Leite and Oliver are due back in court in August.
Rollins condemned all of the incidents Wednesday.
"Imagine if a stranger showed up at your job and threw a water bottle at your head," she said. "We have mandated civility and sportsmanship in all youth sports, yet condone profanity-laced chants and a 'Shut Up and Dribble' mentality for certain professional sports and athletes? There is a growing and disturbing trend in the NBA of players being physically and verbally assaulted with profanity and blatantly racist statements. That behavior is completely unacceptable. When these type of acts rise to the level of criminal offenses, the individuals who commit these offenses can and should expect to face prosecution. This is an unprovoked act of workplace violence against Kyrie Irving and the police officer."
When asked about the incident with Irving during a Wednesday press conference, Gov. Charlie Baker said he was "glad" Buckley was promptly identified and arrested by TD Garden security and local police.
"Look, no one should ever throw anything at anyone — fan to fan, fan to player. You know, you're automatically putting someone in danger when you do that," Baker said. "Fans should be fans. Fans should root for the home team. They should root hard for the home team. They should do everything they can to make noise and create that adrenaline rush that athletes talk about when that type of thing goes on in a venue. But, you know, they should never throw anything at anybody."
Buckley did not respond to reporters' questions outside of court.
His attorney filed a motion to postpone the arraignment, which was denied.
"It provides for an effective just alternative to a prosecution, particularly in a case like this, where an individual has no criminal record," attorney Stephen Neyman said.
"It's unfortunate that sports has come to this kind of crossroads," Irving said after the game. "Just underlying racism and just treating people like they're in a human zoo. Throwing things at them. At a certain point it just becomes too much."
"We know how these people here are in Boston, and we know how passionate they are about Kyrie in particular, and they're still upset at him. That's no reason for them to act childish," Irving's teammate Kevin Durant said about the incident in a postgame press conference.
Sunday night marked TD Garden's first game at full capacity since 2019. The Nets eliminated the Celtics in Game 5 Tuesday.

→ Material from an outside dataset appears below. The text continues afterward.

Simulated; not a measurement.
{"formula": "Sr6Pd2O", "space_group": "P2_1/c", "property": "orbital make-up of the electronic states", "method": {"name": "r²SCAN, with Löwdin's projections of the states", "program": "our DFT code", "known_error": "In our tests on 61 crystals, our DFT code and VASP agreed within 0.05 eV on a centre and 1 point on a share nine times in ten, but another choice of orbitals often changes a share by 10 to 60% of itself, and typically moves a centre by 0.1 eV, or by 0.3 for an early metal's d and 0.7 for a metal's p."}, "notes": ["Our DFT code projects the states on free atoms' orbitals, made orthogonal by Löwdin's method, and our own script averages over energy, so counts and shares are approximate.", "A shell's centre is the mean energy of the middle 80% of its filled states, over all its element's atoms, and its marks are the means around their 10% and 90% points. Its count includes its share of the bonds, so a formally empty shell has one too.", "What a shell has below the lowest energy that is counted, as in the 2s bands of N, O and F, is left out, so its count can be short.", "Energies are from the Fermi level, and states are counted down to −12 eV. A shell may have gaps between its marks, so its centre is a mean and needn't be a level. Weight in a distant band can pull a mark far out, and the centre too.", "Densities of states are of both spins, and are converged to about 5%, except beside narrow peaks and in dips. Those at the Fermi level are averaged over about 0.1 eV, so beside a steep edge they take in its tail.", "The rest of the states lies in shells that aren't named, such as most elements' outer s, or in no orbital, as between the atoms. Most metals' empty p shells aren't projected on, so their neighbours' counts and shares take in part of that weight.", "The empty d shell of Sr is projected on for the shares, and not for the counts.", "The d shell of Sr is wide enough to take in part of the neighbours' states, so its weight at the Fermi level can be too high."], "structure": {"cell": {"a": 7.082, "b": 7.94, "c": 12.343, "beta": 123.63}, "sites": [["Sr", "4e", 0.1068, 0.0397, 0.2344], ["Sr", "4e", 0.2233, 0.6959, 0.0655], ["Sr", "4e", 0.3637, 0.1604, 0.0609], ["Pd", "4e", 0.2948, 0.1081, 0.7556], ["O", "2a", 0, 0, 0]], "relaxed_in": "r²SCAN", "starting_structure": "a calculated one from the Alexandria database"}, "values": {"filled_shells": {"Pd 4d": {"electrons_per_atom": 9.7, "centre_eV": -2.75, "lower_mark_eV": -2.9, "upper_mark_eV": -2.6}, "O 2p": {"electrons_per_atom": 5.4, "centre_eV": -4.25, "lower_mark_eV": -4.3, "upper_mark_eV": -3.6}}, "states_at_the_fermi_level_per_eV_per_atom": 0.32, "mean_states_per_eV_per_atom_in_ranges_from_the_fermi_level": {"−1.5 to 0 eV": 0.43, "−0.3 to 0 eV": 0.42, "0 to 0.3 eV": 0.49, "0 to 1.5 eV": 0.79}, "shares_at_the_fermi_level_percent": {"Sr 4d": 67, "Pd 4d": 3, "O 2p": 2, "the rest": 28}, "states_at_the_fermi_level_per_eV_per_atom_of_its_element": {"Sr 4d": 0.33, "Pd 4d": 0.05, "O 2p": 0.045}}, "ground_state": {"method": "r²SCAN", "program": "our DFT code", "energy_above_hull_meV_per_atom": 57, "magnetic_order": "none"}, "notes_on_the_results": {"notes": ["Within 1.5 eV of the Fermi level the density of states, per eV and atom and averaged over about 0.1 eV, is highest (1.17) at +0.95 eV. Within 1.5 eV of the Fermi level it is lowest (0.21) at the lower end of that range."]}, "run_times": {"this_property": ["Our DFT code, r²SCAN single point with density of states, 2 runs (18 atoms, 100 k-points, 630-point k-mesh for the density of states): 80 s to 2.8 min each on 16 vCPUs.", "Of these, the runs added for the analysis of the shells (methods run: r²SCAN) used 45 vCPU-minutes.", "Of these, the runs added for the analysis of the Fermi level (methods run: r²SCAN) used 21 vCPU-minutes.", "A calculation may also rest on runs that weren't added for it."]}}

It's the latest of multiple recent incidents in the NBA involving inappropriate fan conduct. During Game 2 of the Washington Wizards-Philadelphia 76ers series, a Philly fan dumped popcorn on Russell Westbrook's head as he exited the court with an injury. A Utah Jazz fan made lewd, racist comments toward Memphis Grizzlies star Ja Morant's parents during Game 2 of their series.
The NBA is now looking to update its code of conduct for fans, stating it will no longer tolerate anything that jeopardizes a safe and respectful environment.
Tricia McCorkle, a TD Garden spokesperson, said in a statement that the incident in Boston is "under review."
Buckley will be subject to a lifetime ban from the venue, according to McCorkle.
"We have zero tolerance for violations of our guest code of conduct, and the guest is subject to a lifetime ban from TD Garden," McCorkle said.
Fans of both teams denounced the behavior.
"I think it’s ridiculous. There’s no reason for that," Celtics fan Sam Govoni said. "Booing him is fun during games but there’s no reason to throw anything at anyone. It’s ridiculous."
"I’m glad something finally got done. He should face charges," Brooklyn Nets fan Chris Rue said. "I hate to say it, but don’t be an idiot."
The Associated Press contributed to this report.